Consistency: Each input sample (X) must have a corresponding output (Y) with the same filename to ensure proper mapping (read next section).

2. Directory Structure and File Naming Correspondence

Datasets should follow a structured directory format with separate folders for training, validation, and testing data.
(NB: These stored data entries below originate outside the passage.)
DFT results

TiSnS₄ (P3̄m1), +2.4% biaxial strain parallel to (0001) by LDA (remark: without LO-TO splitting) => highest-frequency Γ mode without LO–TO splitting 361 cm^-1
PtNi2GeSi2 (Pmm2) by PBEsol => a-axis length 3.218 Å, b lattice parameter 3.332 Å, unit-cell parameter c 14.47 Å, theoretical density 9.446 g/cm³, mean nearest-neighbour distance 2.319 Å, d_min(Si–first shell) 2.244 Å
ordered W₀.₇₅Mo₀.₂₅S₂ (Pmm2), -1% biaxial strain parallel to (010) by PET-OMat-S+D3(BJ) (machine-learned potential) => mean atomic volume 17.3 Å³ per atom
PrBi2O4Br (P4/mmm) by r2SCAN (remark: doubtful: it includes the strain energy of another functional's geometry) => formation energy from the elements -2.16 eV/atom
FeB-type TiSi (Pnma), uniaxially strained by +2% along [001] by PBEsol => calculated Eg 0.00 eV; vs experimental value: unstrained TiSi (Pnma): band gap 0 eV (metallic, no gap)
IrMoSe4, sheet by LDA => work function φ 4.65 eV
SnGeSi₂O₈ (P1), uniaxially strained by +1.6% along [001] by PBE => a-axis length 5.343 Å, b lattice parameter 5.552 Å, unit-cell parameter c 7.444 Å, theoretical density 2.918 g/cm³, mean nearest-neighbour distance 1.682 Å, d_min(Sn–first shell) 1.939 Å
GeSi₅ (I4̄m2) by WC => calculated minimum direct band gap 0.505 eV
HgCdSeTe (Pmm2), -3% biaxial strain parallel to (010) by r2SCAN => mean atomic volume 31.3 Å³ per atom
Ru₂P (Fm3̄m) by optB86b-vdW => calculated Eg 0.00 eV
Cd3HgSTe3 (Pmm2) by PBEsol (remark: without LO-TO splitting) => highest-frequency Γ mode without LO–TO splitting 260 cm^-1
Ca₂TiSnO₆ (Fm3̄m) by r2SCAN => calculated minimum direct band gap 3.738 eV
Hg2ZnS3 (P3m1) by MACE-MPA-0 (machine-learned potential) => mean atomic volume 24.7 Å³ per atom
WSSe (P-3m1), P-3m1 order with 14% unlike pairs by GFN1-xTB (tight binding) => mean atomic volume 17.9 Å³ per atom
Cs₅RbBr₆ (P2/m) by PBE => mean atomic volume 41.5 Å³ per atom
corundum-type Mg₄Ta₂O₉, +1.5% biaxial strain parallel to (112̄0) by PBEsol => mean atomic volume 11.0 Å³ per atom; vs experimental value: unstrained Mg4Ta2O9 (P-3c1): volume 10.82 Å³/atom (diffraction)
BaTiO3 (Amm2), -0.8% biaxial strain in the (001) plane by PBEsol => total energy per atom referenced to zero strain 1.997 meV/atom, half-trace of the in-plane stress tensor (compression negative) -2.906 GPa
KZnP (P6₃/mmc), -1% biaxial strain parallel to (0001) by PBE => half-trace of the in-plane stress tensor (compression negative) -1.505 GPa
ordered In₀.₅Al₀.₅Sb (P4̄m2), +1% biaxial strain parallel to (110) by revTPSS => effective mass of electrons 0.05 m_0
ordered FeHg₀.₅Cd₀.₅ (Fm3̄m) by revTPSS (remark: not the ground state; doubtful: it includes the strain energy of another functional's geometry) => formation energy from the elements 0.53 eV/atom
InGa3N4 (Cm), +1.5% biaxial strain in the (100) plane by r2SCAN+rVV10 => calculated minimum direct band gap 1.304 eV; vs experimental value: InGa3N4 (alloy, P63mc): band gap 2.55 eV (film, 105 nm, 295 K, optical transmission)
TiPt₃Si₄ (Pm) by PET-MAD-S 1.6 (machine-learned potential) => lowest optical phonon frequency at Γ (imaginary shown as negative) 55.27 cm^-1
HfZrO4 (Pmmn), +0.75% biaxial strain in the (001) plane by r2SCAN (remark: doubtful) => directionally averaged hole effective mass (harmonic mean) 1.489 m_0
Cu by PBEsol => B0 166 GPa; vs experimental value: bulk modulus 137 GPa
ReSn₂S₃Se₃ (P3m1) by rev-vdW-DF2 => calculated Eg 0.00 eV
ScAl2B5N8 (Cm) by r2SCAN => calculated Eg 2.80 eV
CsYTi₂O₆ (P4/mmm), external pressure of 5 GPa by MACE-MPA-0 (machine-learned potential) => mean atomic volume 12.1 Å³ per atom
cubic In₂Ge₂O₇ by PBE0@PBE => calculated minimum direct band gap 3.783 eV; vs experimental value: In2Ge2O7 (C2/m): band gap 4.43 eV
LiCaAlF₆ (P3̄1c), -1.5% biaxial strain parallel to (0001) by PBEsol => total energy per atom referenced to zero strain 2.390 meV/atom, half-trace of the in-plane stress tensor (compression negative) -1.765 GPa
TiTaFe₂ (Fm3̄m) by r2SCAN (remark: doubtful) => N(E) within ~0.2 eV of EF 0.576 states/eV per atom, average vF 4.141 10⁵ m/s, spin polarization around the Fermi energy 47.57 %, G_VRH 91.56 GPa, VRH Young's modulus 232.7 GPa, c11 311.5 GPa
TiNb₂N₃ (C2/m), -1.2% biaxial strain parallel to (001) by PBE => distance from Ti to its farthest first-shell neighbor 2.131 Å, strain along the (001) plane normal 1.198 %
NiAs-type CrTe, -1.2% biaxial strain parallel to (112̄0) by SevenNet-l3i5 (machine-learned potential) => total energy per atom referenced to zero strain 1.417 meV/atom, half-trace of the in-plane stress tensor (compression negative) -0.809 GPa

crystal	symmetry	system	method	remark	result
Ga4PdSc	#11	Va_Pd (q = 0), 24 atoms per supercell	DFT-r2SCAN	-	mean density of states in a window of roughly ±0.4 eV centred on E_F 0.315 states/eV per atom
P3Pd4Sr2Zn	#115	Cd_Pd (site 1 of 3), on 1 of 16 sublattice sites	DFT-r2SCAN	-	mean density of states in a window of roughly ±0.4 eV centred on E_F 0.429 states/eV per atom
N6NbTi3Zr2	#25	Va_Ti (q = 0) (site 1 of 3), 48 atoms per supercell	HISS	-	mean density of states in a window of roughly ±0.4 eV centred on E_F 0.289 states/eV per atom
Ca3YPt4	I4/mmm	-	BEEF-vdW	-	mean density of states in a window of roughly ±0.4 eV centred on E_F 0.311 states/eV per atom
Cu4In3Sn	#25	In_Sn (q = 0), 32 atoms per supercell	DFT (LDA)	-	mean density of states in a window of roughly ±0.4 eV centred on E_F 0.312 states/eV per atom
Ir3PtSi4Zr2	#21	Hf_Zr, on 1 of 6 sublattice sites	r2SCAN+D3(BJ)+SOC	-	mean density of states in a window of roughly ±0.4 eV centred on E_F 0.365 states/eV per atom
TaNb7N5	Amm2	-	BEEF-vdW	-	mean density of states in a window of roughly ±0.4 eV centred on E_F 0.541 states/eV per atom
HfPd5Cu2	C2/m	neutral Cu vacancy, 32-atom cell	r2SCAN+SOC	-	mean density of states in a window of roughly ±0.4 eV centred on E_F 0.262 states/eV per atom
Si8Ti3W	#21	Va_Si (q = 0) (next to 9 Si, 4 Ti and 1 W), 24 atoms per supercell	DFT-HSE06	-	mean density of states in a window of roughly ±0.4 eV centred on E_F 0.286 states/eV per atom
SrCa3Cu4	P3m1	Sc substituting for Ca (site 3 of 3), 1 in 12	DFT-HSE06	-	mean density of states in a window of roughly ±0.4 eV centred on E_F 0.534 states/eV per atom
CdHgSe2Sn4Te4	#5	-	optB86b-vdW	-	mean density of states in a window of roughly ±0.4 eV centred on E_F 0.343 states/eV per atom
ordered Si1.5Ge0.5C	#1	P_Si (site 1 of 6), on 1 of 12 sublattice sites	DFT-r2SCAN	-	mean density of states in a window of roughly ±0.4 eV centred on E_F 0.128 states/eV per atom
Zr2C (dizirconium carbide)	#164	-	HSEsol	-	mean density of states in a window of roughly ±0.4 eV centred on E_F 0.503 states/eV per atom
Au12MgPd3	#123	Pt_Pd (site 2 of 2), on 1 of 6 sublattice sites	DFT-PBEsol	-	mean density of states in a window of roughly ±0.4 eV centred on E_F 0.339 states/eV per atom
WP2 (tungsten diphosphide)	#36	Se_P (4-fold site), on 1 of 24 sublattice sites	DFT-r2SCAN	-	mean density of states in a window of roughly ±0.4 eV centred on E_F 0.165 states/eV per atom
Hf3InN	#63	Si_In, on 1 of 6 sublattice sites	DFT-r2SCAN	-	mean density of states in a window of roughly ±0.4 eV centred on E_F 0.449 states/eV per atom
Sr5Al5Sn	P-6m2	Pb substituting for Al (3-fold site), 1 in 20	DFT-r2SCAN	-	mean density of states in a window of roughly ±0.4 eV centred on E_F 0.320 states/eV per atom
PtTi3	#223	-	DFT-PBEsol	-	mean density of states in a window of roughly ±0.4 eV centred on E_F 1.209 states/eV per atom
BiCoLa3	#140	Sn_Bi, on 1 of 6 sublattice sites	HSEsol	-	mean density of states in a window of roughly ±0.4 eV centred on E_F 0.466 states/eV per atom
Ag7Au2Ga2	#12	-	DFT (LDA)	-	mean density of states in a window of roughly ±0.4 eV centred on E_F 0.262 states/eV per atom
Ga3Mn2	#83	Sn_Ga (next to 8 Ga and 4 Mn), on 1 of 18 sublattice sites	HSE12	-	mean density of states in a window of roughly ±0.4 eV centred on E_F 0.322 states/eV per atom; spin polarisation near the Fermi level -25.38 %; maximum spin magnetic moment on a single atom 4.096 Bohr magnetons
Ag5Al7Cu2	#187	-	DFT (LDA)	doubtful: the cell isn't fully relaxed	mean density of states in a window of roughly ±0.4 eV centred on E_F 0.388 states/eV per atom
Al5PdZr	#123	Pt_Pd, on 1 of 4 sublattice sites	optB88-vdW	-	mean density of states in a window of roughly ±0.4 eV centred on E_F 0.388 states/eV per atom
Sb6Sc5Zr	#12	Va_Sc (q = 0) (site 3 of 3), 48 atoms per supercell	BLYP	-	mean density of states in a window of roughly ±0.4 eV centred on E_F 0.273 states/eV per atom
Ca2Pt3AgGe4	P-4m2	neutral Pt vacancy (4-fold site), 30-atom cell	TASK	-	mean density of states in a window of roughly ±0.4 eV centred on E_F 0.385 states/eV per atom
NbRhTaTi	#216	Mo_Ta, on 1 of 8 sublattice sites	DFT-PBEsol	-	mean density of states in a window of roughly ±0.4 eV centred on E_F 0.798 states/eV per atom
ordered Hf0.6Ti0.4N	#139	Va_Hf (q = 0) (site 2 of 2), 50 atoms per supercell	DFT-PBEsol	-	mean density of states in a window of roughly ±0.4 eV centred on E_F 0.356 states/eV per atom
AgAl4Pd3Sr2	#115	-	DFT-PBEsol	-	mean density of states in a window of roughly ±0.4 eV centred on E_F 0.523 states/eV per atom
Ca2O7Ru2	#74	Ca_i (q = 0), 44 atoms per supercell	N12	doubtful	mean density of states in a window of roughly ±0.4 eV centred on E_F 0.460 states/eV per atom; spin polarisation near the Fermi level 6.41 %; total spin moment per cell 3.58 Bohr magnetons; maximum spin magnetic moment on a single atom 1.501 Bohr magnetons
Ru6Ti5W	#71	-	optB86b-vdW	-	mean density of states in a window of roughly ±0.4 eV centred on E_F 0.827 states/eV per atom
Rh3Y2Zr	#164	Sr_Y, on 1 of 12 sublattice sites	DFT-HSE06	-	mean density of states in a window of roughly ±0.4 eV centred on E_F 0.464 states/eV per atom
AgCuIn4	Fmmm	neutral Ag interstitial, 24-atom cell	DFT-r2SCAN	doubtful	mean density of states in a window of roughly ±0.4 eV centred on E_F 0.285 states/eV per atom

│── x/                   # Input signals ("path_x")
│   ├── train/           # Training set
│   │   ├── sample_001.npy
│   │   ├── sample_002.npy
│   │   ├── ...
│   ├── val/             # Validation set
│   │   ├── sample_101.npy
│   │   ├── sample_102.npy
│   ├── test/            # Test set
│       ├── sample_201.npy
│       ├── sample_202.npy

│── y/                   # Output ("path_y")
│   ├── train/           # Training set
│   │   ├── sample_001.npy   # Must match the filenames in x/train/
│   │   ├── sample_002.npy
│   ├── val/             # Validation 
│   │   ├── sample_101.npy
│   │   ├── sample_102.npy
│   ├── test/            # Test 
│       ├── sample_201.npy   # Must match filenames in x/test/
│       ├── sample_202.npy

Each file in x/train/, x/val/, and x/test/ must have a corresponding file in y/train/, y/val/, and y/test/, respectively. For example:

x/train/sample_001.npy  ↔  y/train/sample_001.npy

3. Data Formatting Requirements

Input Data (X) Format

Each input sample (item_x) must have shape [seq_len, num_features].
The number of features must match n_features specified when initializing the model.
Automatic Formatting by DatasetSequence:
- If input is a 1D signal ([seq_len]), it is reshaped to [seq_len, 1].
- If input is incorrectly stored as [num_features, seq_len], it is transposed before returning.

Output Data (Y) Format

For sequence-to-one tasks (e.g., classification, regression):
- Each item_y should be a single value or vector, with shape:
  - Multiclass classification (single-label): [1] (a single integer representing the class index).
  - Multilabel classification: [1, num_classes] (a binary vector where each position indicates whether a class is active).
  - Regression: [1, 1] (a single scalar value for continuous outputs).
For sequence-to-sequence tasks:
- Regression: Each item_y must have shape [seq_len, num_features], matching item_x.
- Multiclass classification (single-label): Each item_y should have shape [seq_len], where each timestep contains an integer representing the class.
- Multilabel classification: Each item_y should have shape [seq_len, num_classes], where each timestep has a binary vector for active classes.
Automatic Formatting by DatasetSequence:
- If output is a 1D signal, it is reshaped to [seq_len, 1] if seq2seq, or [1, num_classes] if seq2one for multilabel classification.
- If output is incorrectly stored as [num_features, seq_len], it is transposed before returning (for seq2seq).
- If output is a single value, it is reshaped to [1, 1] (for seq2one regression).

Sequence lengths

Sequence lengths can differ from signal to signal, as the signals are automatically padded if that is the case.

Pre-processing

It is assumed that the datasets have been pre-processed. However, it is possible to perform minmax normalization of the signals (each signal individually) if min_max_norm_sig is set to True.